Oozie CDH provides a command-line tool to perform the database schema and data upgrade. The tool uses Oozie configuration files to connect to the database and perform the upgrade.

The database upgrade tool works in two modes: it can do the upgrade in the database or it can produce an SQL script that a database administrator can run manually.
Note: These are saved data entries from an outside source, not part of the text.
C 2.257 5.143 12.317
C 5.949 5.331 12.281
C 4.594 5.727 12.271
C 4.197 7.08 12.324
C 5.176 8.057 12.329
C 4.78 9.411 12.301
C 7.113 1.246 12.391
C 9.447 1.829 12.411
C 8.092 2.225 12.373
C 8.281 5.914 12.401
C 6.925 6.309 12.363
C 1.863 6.494 12.423
C 2.842 7.474 12.397
C 6.53 7.663 12.389
C 2.445 8.829 12.428
C 9.258 6.889 12.51
C 7.508 8.642 12.482
C 9.842 9.226 12.516
C 8.861 8.247 12.575
Co 2.646 4.163 20.848
Co 7.02 4.157 20.846
Si 7.9 6.391 20.85
Co 2.645 8.536 20.848
Co 7.02 8.53 20.846
Si 3.527 2.02 20.857
Si 7.899 2.015 20.852
Si 3.528 6.396 20.852

A periodic cell (C60Co47SSi48), relaxed in r2SCAN+rVV10 with the first 46 atoms held:
156
Lattice="8.7486 0 0 0 8.7486 0 1.9064 1.4703 21.3063" pbc="T T T"
C 3.593 1.201 15.536
C 2.238 1.596 15.544
C 1.842 2.95 15.548
C 3.99 8.596 15.549
C 5.925 1.786 15.564
C 4.571 2.179 15.555
C 8.259 2.369 15.584
C 6.903 2.764 15.576
C 9.238 3.348 15.565
C 4.177 3.535 15.566
C 2.821 3.928 15.556
C 6.508 4.119 15.555
C 5.155 4.514 15.559
C 8.843 4.702 15.559
C 7.488 5.097 15.554
C 2.426 5.284 15.564
C 9.821 5.679 15.573
C 4.761 5.868 15.554
C 3.407 6.262 15.568
C 7.092 6.451 15.572
C 5.738 6.847 15.556
C 9.427 7.034 15.595
C 8.072 7.43 15.605
C 3.01 7.617 15.573
C 1.655 8.012 15.579
C 5.343 8.201 15.555
C 7.677 8.786 15.586
C 6.32 9.18 15.57
C 10.008 9.366 15.568
C 8.655 9.762 15.577
Co 3.533 2.921 18.769
Co 7.903 2.899 18.754
Si 2.714 5.113 18.761
Si 7.092 5.099 18.757
Co 3.523 7.294 18.759
Co 7.903 7.28 18.751
Si 2.715 9.491 18.763
Si 7.088 9.472 18.757
Si 5.713 2.848 19.347
Si 10.085 2.848 19.347
Si 5.711 7.226 19.334
Si 10.083 7.224 19.342
Co 4.876 5.074 19.565
Co 9.248 5.068 19.566
Co 4.873 9.445 19.571
Co 9.249 9.444 19.57
Co 3.857 0.49 0.409
Co 8.23 0.49 0.409
Si 2.977 2.716 0.357
Si 7.351 2.716 0.36
Co 3.857 4.863 0.41
Co 8.23 4.863 0.408
Si 2.978 7.088 0.359
Si 7.351 7.088 0.359
Co 1.656 1.399 1.695
Co 6.03 1.399 1.693
Si 0.79 3.544 1.739
Si 5.165 3.543 1.74
Co 1.655 5.773 1.692
Co 6.03 5.771 1.693
Si 0.791 7.92 1.737
Si 5.163 7.918 1.736
Si 3.798 1.357 2.542
Si 8.172 1.358 2.544
Si 3.795 5.728 2.545
Si 8.171 5.725 2.542
Co 2.93 3.586 2.59
Co 7.304 3.588 2.594
Co 2.929 7.963 2.592
Co 7.301 7.965 2.589
Si 1.607 0.523 3.923
Si 5.989 0.54 3.917
Co 0.742 2.673 3.873
Co 5.119 2.677 3.877
Si 1.611 4.907 3.912
Si 5.984 4.908 3.92
Co 0.736 7.045 3.862
Co 5.109 7.049 3.865
Si 2.975 2.718 4.718
Si 7.356 2.728 4.735
Si 2.966 7.101 4.731
Si 7.343 7.09 4.704
Co 3.843 0.5 4.764
Co 8.222 0.491 4.759
Co 3.839 4.867 4.771
Co 8.223 4.865 4.775
Co 1.658 1.399 6.049
Co 6.038 5.78 6.047
Co 6.053 1.412 6.055
Si 0.779 3.54 6.113
Si 5.181 3.562 6.119
Co 1.641 5.775 6.059
Si 5.146 7.932 6.079
Si 0.754 7.887 6.16
Si 8.183 1.339 6.912
Si 3.827 1.361 6.903
Co 2.951 3.55 6.894
Si 3.763 5.739 6.901
Si 8.226 5.806 6.904
Co 2.896 7.971 6.924
Co 7.281 7.961 6.877
Co 7.311 3.619 6.961
Co 9.481 2.676 8.246
Co 5.09 7.064 8.168
Co 5.182 2.673 8.253
Si 1.64 4.808 8.319
Si 1.702 0.642 8.386
Si 5.986 4.897 8.438
Si 6.025 9.269 8.431
Si 7.162 7.031 8.909
Si 7.377 2.62 9.04
Co 3.769 4.892 9.001
Co 8.294 5.08 9.01
Si 2.983 7.066 9.04
Co 8.307 9.031 8.971
Co 3.822 9.228 9.003
Si 3.015 2.681 9.053
S 9.301 7.08 9.705
C 5.025 0.915 12.271
C 7.357 1.497 12.334
C 2.295 1.686 12.324
C 9.69 2.081 12.341
C 4.63 2.27 12.269
C 3.274 2.664 12.289
C 6.963 2.853 12.295
C 5.608 3.248 12.267
C 9.296 3.436 12.345
C 7.942 3.832 12.332
C 2.879 4.02 12.313
C 5.214 4.603 12.266
C 3.858 4.999 12.289
C 6.192 5.581 12.314
C 3.462 6.354 12.34
C 5.796 6.935 12.321
C 4.441 7.33 12.306
C 4.044 8.685 12.287
C 2.688 9.08 12.337
C 6.379 9.268 12.324
C 8.712 1.102 12.38
C 1.525 4.416 12.373
C 7.547 5.187 12.371
C 2.109 6.747 12.432
C 6.775 7.913 12.378
C 1.713 8.103 12.436
C 1.131 5.767 12.457
C 8.523 6.163 12.475
C 8.127 7.519 12.478
C 9.106 8.498 12.464
Co 7.018 4.157 20.849
Co 2.641 8.535 20.849
Co 7.017 8.529 20.848
Si 3.524 2.02 20.859
Si 7.897 2.015 20.855
Co 2.642 4.162 20.85
Si 3.524 6.394 20.854
Si 7.897 6.39 20.852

If you use the tool to perform the upgrade, you must do it as a database user who has permissions to run DDL operations in the Oozie database.

  • As the oozie Unix user, run the Oozie database upgrade tool against the database:

    $ sudo -u oozie /usr/lib/oozie/bin/ooziedb.sh upgrade -run

    You will see output such as the following (the output of the script may differ slightly depending on your database vendor):

    Validate DB Connection
    DONE
    Check DB schema exists
    DONE
    Verify there are not active Workflow Jobs
    DONE
    Check OOZIE_SYS table does not exist
    DONE
    Get Oozie DB version
    DONE
    Upgrade SQL schema
    DONE
    Upgrading to db schema for Oozie 5.0.0-beta1-cdh6.0.0 Beta
    Update db.version in OOZIE_SYS table to 3
    DONE
    Converting text columns to bytea for all tables
    DONE
    Get Oozie DB version
    DONE
    
    Oozie DB has been upgraded to Oozie version 'Oozie 5.0.0-beta1-cdh6.0.0 Beta'
    
    The SQL commands have been written to: /tmp/ooziedb-8676029205446760413.sql
    
  • As the oozie Unix user, create the upgrade script:

    $ sudo -u oozie /usr/lib/oozie/bin/ooziedb.sh upgrade -sqlfile SCRIPT

    For example, to name your script oozie-upgrade.sql, run the following command:

    $ sudo -u oozie  /usr/lib/oozie/bin/ooziedb.sh upgrade -sqlfile oozie-upgrade.sql

    You will see output such as the following (the output of the script may differ slightly depending on your database vendor):

    Validate DB Connection
    DONE
    Check DB schema exists
    DONE
    Verify there are not active Workflow Jobs
    DONE
    Check OOZIE_SYS table does not exist
    DONE
    Get Oozie DB version
    DONE
    Upgrade SQL schema
    DONE
    Upgrading to db schema for Oozie 5.0.0-beta1-cdh6.0 Beta
    Update db.version in OOZIE_SYS table to 3
    DONE
    Converting text columns to bytea for all tables
    DONE
    Get Oozie DB version
    DONE
    
    The SQL commands have been written to: oozie-upgrade.sql
    
    WARN: The SQL commands have NOT been executed. You must use the '-run' option.
    The .sql file will be created only if there is something to upgrade. If you run
    the '-sqlscript' option after the '-run' option, then the file will be not created.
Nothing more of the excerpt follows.